Judge Paul Niemeyer then chimed in. If courts can look at the president’s statements, can they also go back to look at his speeches while in college, or his speeches to businessmen 20 years ago? Niemeyer also pressed Jadwat to concede that if a different president, who had not made similar statements about a “Muslim ban,” issued the same executive order, it would be constitutional. Jadwat, Niemeyer suggested, was essentially asking the court of appeals to overlook a Supreme Court decision holding that an executive order like this one is legitimate by arguing that the order can become illegitimate based solely on the president’s campaign statements. Jadwat struggled to answer Niemeyer, who was relentless.
But Judge Barbara Keenan tried to come to Jadwat’s aid. If we can’t consider what the president said during the campaign, she asked him, do you lose? Jadwat responded that the challengers would still win, because the record in the case also contains other facts that are not statements by the president – for example, that intelligence officials indicated that the executive order would not actually reduce terrorism in the United States. Moreover, Jadwat emphasized, after Trump took the oath of office, Trump’s statement calling for a complete ban on the entry of Muslims into the country remained on the campaign website. That led King to ask Jadwat whether the statement could still be found on the website. Jadwat responded that it had been there the last time he checked; however, the statement was apparently removed today.
Shedd and Niemeyer also suggested that the executive branch should be entitled to some level of deference, particularly when it comes to immigration. Courts give deference to administrative agencies and to Congress, Shedd observed; shouldn’t they give it to executive branch officials as well?
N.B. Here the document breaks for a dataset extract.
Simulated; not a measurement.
{"formula": "InTaO4", "space_group": "Cmmm", "property": "phonon spectrum", "method": {"name": "harmonic phonons by finite displacements in r²SCAN", "program": "Our DFT code for the forces and phonopy 4.13 for the interpolation, with our own scripts for the force constants and sums", "known_error": "In our tests of r²SCAN, 11 of 136 crystals with a measured structure had an imaginary mode, and in 7 crystals whose lowest mode was at 20i to 73i cm⁻¹, VASP's lay within 9 cm⁻¹ of it."}, "notes": ["The force constants are from frozen waves at 8 distinct wavevectors, on a superlattice that is at least 11 Å across.", "The LO–TO splitting is from Born charges and ε∞ found by perturbation theory in our DFT code with r²SCAN.", "The optical frequencies at Γ are without the shift of the longitudinal modes.", "The zone's boundary is listed only where a wave doubles the cell.", "A negative frequency is an imaginary one.", "Wavevectors q are in the reciprocal axes of the conventional cell.", "The values leave out spin–orbit coupling.", "The remaining notes are on the crystal's structure and ground state.", "In a wide-gap oxide of Ti, V, Nb, Ta, Mo or W, the gap in r²SCAN is typically 0 to 15% below the measured edge of absorption, by our tests."], "caution": "Some of these results are doubtful; see the notes after them.", "values": {"has_imaginary_modes": true, "most_imaginary_frequency_cm-1": -12, "most_imaginary_at": "q = (0, 0, 1/2)", "highest_frequency_cm-1": 827, "optical_frequencies_at_gamma_cm-1": [3, 120, 180, 230, 232, 260, 310, 399, 421, 482, 489, 489, 547, 632, 812], "highest_longitudinal_frequency_at_gamma_cm-1": 813, "frequencies_at_zone_boundary_cm-1": {"q = (0, 0, 1/2)": [-12, 121, 131, 175, 216, 271, 272, 274, 296, 323, 385, 480, 524, 530, 533, 618, 641, 773], "q = (1, 0, 0)": [-10, 56, 57, 95, 184, 208, 225, 263, 279, 339, 398, 422, 467, 495, 518, 529, 735, 821], "q = (1/2, 1/2, 0)": [-5, 116, 117, 143, 154, 202, 207, 232, 244, 352, 388, 421, 473, 474, 498, 650, 775, 797], "q = (1/2, 1/2, 1/2)": [14, 105, 122, 130, 155, 269, 279, 293, 295, 308, 408, 482, 507, 522, 593, 628, 644, 749], "q = (1, 0, 1/2)": [27, 98, 104, 143, 187, 242, 274, 275, 276, 304, 438, 477, 478, 522, 544, 553, 654, 789]}, "dispersion_cm-1": {"(ζ, 0, 0)": {"ζ = 0": [0, 0, 0, 3, 120, 180, 232, 253, 260, 384, 399, 421, 482, 489, 489, 632, 812, 813], "ζ = 1/4*": [26, 37, 69, 93, 132, 190, 236, 237, 241, 385, 391, 424, 481, 491, 493, 625, 805, 821], "ζ = 1/2*": [36, 59, 112, 150, 159, 201, 202, 229, 249, 368, 387, 418, 482, 498, 499, 603, 783, 827], "ζ = 3/4*": [25, 62, 104, 106, 179, 205, 216, 260, 261, 346, 394, 416, 476, 497, 511, 560, 749, 824], "ζ = 1": [-10, 56, 57, 95, 184, 208, 225, 263, 279, 339, 398, 422, 467, 495, 518, 529, 735, 821]}, "(0, ζ, 0)": {"ζ = 0": [0, 0, 0, 3, 120, 212, 230, 260, 310, 311, 399, 421, 482, 489, 547, 632, 664, 812], "ζ = 1/4*": [-44, 27, 35, 68, 135, 197, 231, 263, 306, 312, 398, 421, 475, 494, 544, 595, 695, 812], "ζ = 1/2*": [-63, 46, 66, 125, 159, 165, 233, 273, 292, 320, 397, 421, 466, 500, 537, 553, 723, 813], "ζ = 3/4*": [-43, 55, 88, 96, 172, 193, 230, 272, 278, 333, 397, 422, 464, 499, 527, 531, 733, 818], "ζ = 1": [-10, 56, 57, 95, 184, 208, 225, 263, 279, 339, 398, 422, 467, 495, 518, 529, 735, 821]}, "(0, 0, ζ)": {"ζ = 0": [0, 0, 0, 118, 120, 180, 230, 232, 310, 399, 421, 478, 489, 489, 547, 632, 668, 812], "ζ = 1/8*": [26, 46, 97, 135, 150, 183, 220, 228, 303, 392, 444, 459, 494, 501, 541, 630, 667, 809], "ζ = 1/4*": [44, 84, 173, 174, 180, 204, 210, 222, 297, 370, 413, 481, 512, 518, 528, 627, 658, 799], "ζ = 3/8*": [48, 109, 142, 188, 219, 226, 242, 259, 310, 334, 388, 490, 520, 524, 530, 626, 642, 783], "ζ = 1/2": [-12, 121, 131, 175, 216, 271, 272, 274, 296, 323, 385, 480, 524, 530, 533, 618, 641, 773]}}, "density_of_states": {"bin_width_cm-1": 50, "percent_of_modes": [2, 6, 11, 10, 10, 8, 7, 4, 6, 10, 9, 3, 5, 2, 2, 4, 2], "percent_imaginary": 0.4}, "mean_frequency_cm-1": null, "zero_point_energy_meV_per_atom": null, "vibrational_entropy_J_per_K_mol_atoms": null, "isochoric_heat_capacity_J_per_K_mol_atoms": null}, "measured": ["Measured on TaInO4 (P2/c): highest zone-centre phonon 829 cm⁻¹ (powder, Raman scattering)."], "structure": {"cell": {"a": 6.754, "b": 6.981, "c": 3.144}, "sites": [["In", "2a", 0, 0, 0], ["Ta", "2c", 0.5, 0, 0.5], ["O", "4h", 0.2104, 0, 0.5], ["O", "4i", 0, 0.3185, 0]], "relaxed_in": "r²SCAN", "starting_structure": "a calculated one from the Alexandria database"}, "ground_state": {"method": "r²SCAN", "program": "our DFT code", "energy_above_hull_meV_per_atom": 52, "magnetic_order": "none"}, "notes_on_the_results": {"notes": ["There are imaginary modes at 3 of the 8 wavevectors that were calculated. The lowest calculated mode is 12i cm⁻¹ at q = (0, 0, 1/2). It has 99% of its kinetic energy on Ta, and moves the atoms mostly along b. Ta moves furthest. So the crystal would probably distort at 0 K, unless zero-point motion prevents it. Heat can make such a structure stable, which harmonic phonons can't show. The interpolation between the waves goes down to 63i cm⁻¹, which may be its own error.", "The sums over the modes don't count as values, since they need every mode to be real. With every imaginary mode, which is 0.4% of all, taken as a real one of the same size, the sums over the zone give a mean frequency of 357 cm⁻¹, a zero-point energy of 66.5 meV per atom, and at 298 K an entropy of 20.5 and a heat capacity of 19.0 J/(K·mol of atoms).", "The dispersion's lines are in the reciprocal axes of the conventional cell, and run from Γ up to the wave that doubles the primitive cell. A point with * is interpolated, which is least sure for the lowest branches, and can make a real mode imaginary. At ζ = 0 the longitudinal modes have their shift for that direction. A mode with * that lies below the lowest calculated one may be the interpolation's own error. Here the interpolation may well make the lowest modes too soft.", "The remaining notes are on the crystal's structure and ground state.", "The crystal lies 52 meV per atom above another structure of this formula, a measured one (COD 4329321) in space group P2/c."]}, "run_times": {"this_property": ["Our DFT code, r²SCAN single point, 32 runs: from 11 s (6 atoms, 256 k-points) to 50 s (12 atoms, 128 k-points) on 4 vCPUs, summing to 13 min.", "Our DFT code, r²SCAN single point, 12 runs (24 atoms, 64 k-points): 8 to 17 s each on 16 vCPUs (AMD EPYC), summing to 2.4 min.", "Our DFT code, r²SCAN DFPT permittivity and Born charges with their ground state (6 atoms, 128 k-points, further k-points of its own for the field's response): 22 s on 4 vCPUs (AMD EPYC).", "phonopy, phonon spectrum and thermal properties from given force constants (6 atoms): 2 s on 4 vCPUs (AMD EPYC).", "phonopy, phonon density of states from given force constants (6 atoms): 2 s on 4 vCPUs (AMD EPYC).", "phonopy, phonon dispersion from given force constants (6 atoms): 2 s on 4 vCPUs (AMD EPYC).", "Together these used 92 vCPU-minutes."]}}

And Niemeyer complained to Jadwat that if the challengers prevail, “I don’t know where it stops.” If the executive branch increases its background checks for visa applicants coming from countries where terrorism is a problem, Niemeyer lamented, allegations of discrimination will inevitably ensue, leading to further debate and more second-guessing of the executive.
Wall finished his time at the lectern with an fervent plea to the judges to recognize what, in the government’s view, is at stake in this case. It really “all boils down” to the president’s statements, he stressed. And, he added, although the executive order at the heart of this case has been the subject of “heated and passionate” debate, the precedent that the court’s decision will set on the president’s power to keep the United States safe “will long transcend” this particular order.
Next week, the U.S. Court of Appeals for the 9th Circuit will hear argument in the government’s challenge to an order by a Hawaii judge blocking the implementation of the executive order. It is hard to predict when the two courts of appeals will issue their rulings, but the cases could move quickly to the Supreme Court after that.